Daniel expertly fleshes this out in a way that only he can…
TRUMP’S ART OF THE DEAL IN NORTH KOREA, ISRAEL AND SYRIA
Understanding Trump’s America First foreign policy.
It’s really not that complicated.
But President Trump’s Syria strikes have reopened the debate over what defines his foreign policy. Is he an interventionist or an isolationist? Foreign policy experts claim that he’s making it up as he goes along.
But they’re not paying attention.
President Trump’s foreign policy has two consistent elements. From threatening Kim Jong-Un on Twitter to moving the embassy to Jerusalem to bombing Syria, he applies pressure and then he disengages.
Here’s how that works.
First, Trump pressures the most intransigent and hostile side in the conflict. Second, he divests the United States from the conflict leaving the relevant parties to find a way to work it out.

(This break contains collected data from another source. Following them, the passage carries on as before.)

Relaxed structures: Fm-3m Pt(111) on Pm-3m ZrRh3(111)

4 cells of Pt(111) on 1 of ZrRh3(111), with [01-1] along [10-1]; the film is strained by −0.3% and −0.3% in the plane and +0.7% along its normal. The learned potential PET-MAD placed the film on the substrate, for up to three pairs of terminations. DFT then relaxed up to 6 Å on each side of the interface, with the rest of the substrate held and the rest of the film rigid, and the same atoms of each slab alone.

The interface (Pt24Rh18Zr6), relaxed in r2SCAN+rVV10:
48
Lattice="5.5464 0 0 -2.7732 4.8034 0 0 0 38.4" pbc="T T F"
Rh 0.003 1.613 6.761
Zr 2.776 1.602 6.783
Rh -1.376 3.999 6.758
Rh 1.379 4.001 6.758
Rh 1.391 0.806 8.96
Rh 4.155 0.804 8.961
Zr -0.004 3.205 8.963
Rh 2.773 3.197 8.96
Zr 0 0 11.221
Rh 2.773 0 11.221
Rh -1.387 2.402 11.221
Rh 1.387 2.402 11.221
Rh 0.006 1.599 13.483
Zr 2.778 1.598 13.46
Rh -1.38 3.999 13.481
Rh 1.391 3.999 13.483
Rh 1.398 0.796 15.737
Rh 4.172 0.793 15.735
Zr 0.01 3.196 15.742
Rh 2.782 3.194 15.737
Zr -2.763 4.796 17.927
Rh 2.782 0.02 17.992
Rh 1.419 2.382 17.992
Rh 4.146 2.382 17.993
Pt 1.395 0.797 20.238
Pt 4.167 0.795 20.236
Pt 0.005 3.198 20.188
Pt 2.78 3.195 20.239
Pt 0.003 1.603 22.514
Pt -1.379 3.997 22.52
Pt 1.385 3.997 22.514
Pt 2.777 1.597 22.577
Pt 2.752 0.004 24.818
Pt 5.525 0.01 24.801
Pt 1.361 2.414 24.816
Pt 4.143 2.414 24.818
Pt 1.327 0.833 27.075
Pt 4.1 0.833 27.075
Pt -0.06 3.234 27.075
Pt 2.714 3.234 27.075
Pt -0.059 1.634 29.338
Pt 2.714 1.634 29.338
Pt -1.446 4.035 29.338
Pt 1.327 4.035 29.338
Pt 2.711 0.035 31.64
Pt 5.484 0.035 31.64
Pt 1.324 2.437 31.64
Pt 4.097 2.437 31.64

The strained slab of Fm-3m Pt(111) alone (Pt24), relaxed in r2SCAN+rVV10:
24
Lattice="5.5464 0 0 -2.7732 4.8034 0 0 0 25.6" pbc="T T F"
Pt 1.534 0.714 7.113
Pt 4.308 0.714 7.113
Pt 0.148 3.116 7.113
Pt 2.921 3.116 7.113
Pt 0.106 1.537 9.415
Pt 2.88 1.537 9.415
Pt -1.28 3.939 9.415
Pt 1.493 3.939 9.415
Pt -1.347 2.376 11.677
Pt 1.426 2.376 11.677
Pt -2.734 4.778 11.677
Pt 0.039 4.778 11.677
Pt 1.406 0.787 13.93
Pt 4.179 0.787 13.93
Pt 0.019 3.188 13.93
Pt 2.792 3.188 13.93
Pt 0.019 1.588 16.193
Pt 2.793 1.588 16.193
Pt -1.367 3.99 16.193
Pt 1.406 3.99 16.193
Pt -1.37 2.391 18.495
Pt 1.403 2.391 18.495
Pt -2.757 4.793 18.495
Pt 0.016 4.793 18.495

North Korea had spent decades using its nuclear program to bully its neighbors and the United States. Previous administrations had given the Communist dictatorship $1.3 billion in aid to keep it from developing its nuclear program. These bribes failed because they incentivized the nuclear program.
Nukes are the only thing keeping North Korea from being just another failed Communist dictatorship.
Instead, Trump called North Korea’s bluff. He ignored all the diplomatic advice and ridiculed its regime. He made it clear that the United States was not afraid of North Korean nukes. The experts shrieked. They warned that Kim Jong-Un wouldn’t take this Twitter abuse and we would be in for a nuclear war.
But the Norks folded.
The Communist regime held high level talks with the United States and South Korea. It’s reportedly planning to announce an official end to the war. That probably won’t amount to much in the long term, but it shifts more of the responsibility for the conflict away from the United States and to the Koreas.
Trump accomplished more with a few tweets than previous administrations had with billions of dollars.
An instinctive negotiator, Trump’s realpolitik genius lay not in ideology, but in grasping the core negotiating strategy of the enemy and then negating it by taking away its reason not to make a deal.